Net cash provided by financing activities for the nine months ended September 30, 2017 was primarily due to a one-year bank borrowing of RMB30.0 million (US$4.5 million).

Net cash provided by financing activities for the year ended December 31, 2016 was primarily due to a one-year bank borrowing of RMB10.0 million (US$1.5 million).

Net cash provided by financing activities in the year ended December 31, 2015 was RMB214.1 million in the form of capital injection from preferred shareholders.

Capital expenditures

Our capital expenditures are primarily incurred for purchases of property, plant and equipment and intangible assets. Our capital expenditures were RMB2.9 million in 2015, RMB11.5 million (US$1.7 million) in 2016 and RMB2.3 million (US$0.4 million) in the nine months ended September 30, 2017. We intend to fund our future capital expenditures with our existing cash balance and proceeds from this offering.

We intend to continue to make capital expenditures to meet the expected growth of our business.

Contractual Obligations

The following table sets forth our contractual obligations as of September 30, 2017:

 

     Payment due by December 31,  
     Total      2017      2018      2019 and after  
     (in RMB thousands)  

Lease commitments(1)

     10,795        2,214        6,571        2,010  
  

 

 

    

 

 

    

 

 

    

 

 

 

Capital commitments(2)

     433,091        9,650        —          423,441  
  

 

 

    

 

 

    

 

 

    

 

 

 

Total

     443,886        11,864        6,571        425,451  
  

 

 

    

 

 

    

 

 

    

 

 

 

 

Notes:  
(1)   Lease commitments consist of the commitments under the lease agreements for our office premises. We lease our office facilities under non-cancelable operating leases with various expiration dates through 2019.
(2)   Capital commitments consist of the capital commitments for the purchase of property, plant and equipment under a non-cancelable agreement between Anhui Huami and Hefei High-Tech Administrative Office, pursuant to which the two parties agreed to develop a 60,000 square feet industry base that focuses on the development of wearable technology and smart hardware. The two parties also entered into a supplemental agreement with respect to certain subsidy benefits conditional on Anhui Huami’s fulfillment of certain revenue and tax contribution commitments for each fiscal year during the term of the supplemental agreement.

On January 4, 2017, Anhui Huami entered into a one-year loan agreement with the Hefei Branch of China Merchants Bank, pursuant to which Anhui Huami borrowed RMB30.0 million at a fixed interest rate of 5.00%.

Other than as shown above, we did not have any significant capital and other commitments, long-term obligations or guarantees as of September 30, 2017.
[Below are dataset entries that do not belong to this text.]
Computed values

When Cs2PdI5Br (Fmm2, no. 42) is calculated with HSE06, the calculated direct gap Eg^dir is 1.27 eV.
When RbTlIn2Te4 (I422, no. 97) is calculated with HSEsol, the calculated direct gap Eg^dir is 2.14 eV, the ρ_calc is 6.39 g/cc and the signed distance to the hull of all other phases (positive above) is 2 meV atom⁻¹.
We ran HSE06 on NiMnO(PO4) (C2/c) and found that its calculated direct gap Eg^dir is 2.39 eV and its ρ_calc is 4.35 g/cc.
We ran HSE06 on AgBiOSe (P4/nmm, no. 129) and found that its calculated direct gap Eg^dir is 1.53 eV.
We ran HSE06 on NiPt3S4 (P4_2/m, no. 84) and found that its calculated direct gap Eg^dir is 1.49 eV.
We ran r²SCAN on vacancy-ordered double perovskite Cs2PtBr6 (Fm-3m) and found that its calculated direct gap Eg^dir is 1.63 eV. Measurements on Cs2PtBr6 (Fm-3m) find an optical gap of 1.88 eV (powder).
We ran HSE06 on Rb2SnI4 (Cmce, no. 64) and found that its calculated direct gap Eg^dir is 1.52 eV.
We ran HSE06 on Cs3Au3SbP (R3m, no. 160) and found that its calculated direct gap Eg^dir is 1.83 eV.
When KCrSnO4 (Pm, no. 6) is calculated with r2SCAN+U, the calculated direct gap Eg^dir is 3.13 eV.
We ran r2SCAN+U on Fe5Ti2O10 (P1, no. 1) and found that its calculated direct gap Eg^dir is 1.16 eV.
When BaHfSe3 (R-3c) is calculated with r2SCAN+rVV10, the calculated direct gap Eg^dir is 1.08 eV.
We ran HSE06 on AgYSe2 (R-3m) and found that its calculated direct gap Eg^dir is 2.99 eV.
When ZnAlSbTe (Pmm2, no. 25) is calculated with HSE06, the calculated direct gap Eg^dir is 2.02 eV.
When TlRuF6 (R-3m, no. 166) is calculated with r²SCAN, the calculated direct gap Eg^dir is 1.73 eV.
We ran HSE06 on Cu2Mg5F12 (C2/m, no. 12) and found that its calculated direct gap Eg^dir is 3.20 eV.
We ran r²SCAN on CsLiCdTe2 (P4_2/mmc, no. 131) and found that its calculated direct gap Eg^dir is 1.99 eV.
We ran HSE06 on Ca2HfO4 (Pbam, no. 55) and found that its calculated direct gap Eg^dir is 5.47 eV.
We ran r2SCAN+U on KAgNi2F6 (Pmn21) and found that its calculated direct gap Eg^dir is 3.37 eV.
We ran HSE06 on Sr2PdO3 (Immm, no. 71) and found that its calculated direct gap Eg^dir is 2.29 eV.
When tetragonal Rb2KInF6 is calculated with HSE06, the calculated direct gap Eg^dir is 7.71 eV, the ρ_calc is 3.79 g/cc and the signed distance to the hull of all other phases (positive above) is -6 meV atom⁻¹.
We ran r2SCANh on Fe9NbO16 (P3m1, no. 156) and found that its calculated direct gap Eg^dir is 2.55 eV and its ρ_calc is 5.01 g/cc.
When Sr4Lu6O13 (C2/m) is calculated with r2SCANh, the calculated direct gap Eg^dir is 4.48 eV, the ρ_calc is 8.12 g/cc and the signed distance to the hull of all other phases (positive above) is 47 meV atom⁻¹.
We ran r2SCAN+U on Cs2MnF5 (P4/mmm, no. 123) and found that its calculated direct gap Eg^dir is 2.40 eV.
We ran HSE06 on Li3YBr6 (C2/c) and found that its calculated direct gap Eg^dir is 5.38 eV.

Off-Balance Sheet Commitments and Arrangements

We have not entered into any financial guarantees or other commitments to guarantee the payment obligations of any unconsolidated third parties. In addition, we have not entered into any derivative contracts that are indexed to our shares and classified as shareholders’ equity or that are not reflected in our consolidated financial statements. Furthermore, we do not have any retained or contingent interest in assets transferred to an unconsolidated entity that serves as credit, liquidity or market risk support to such entity. Moreover, we do not have any variable interest in any unconsolidated entity that provides financing, liquidity, market risk or credit support to us or engages in leasing, hedging or product development services with us.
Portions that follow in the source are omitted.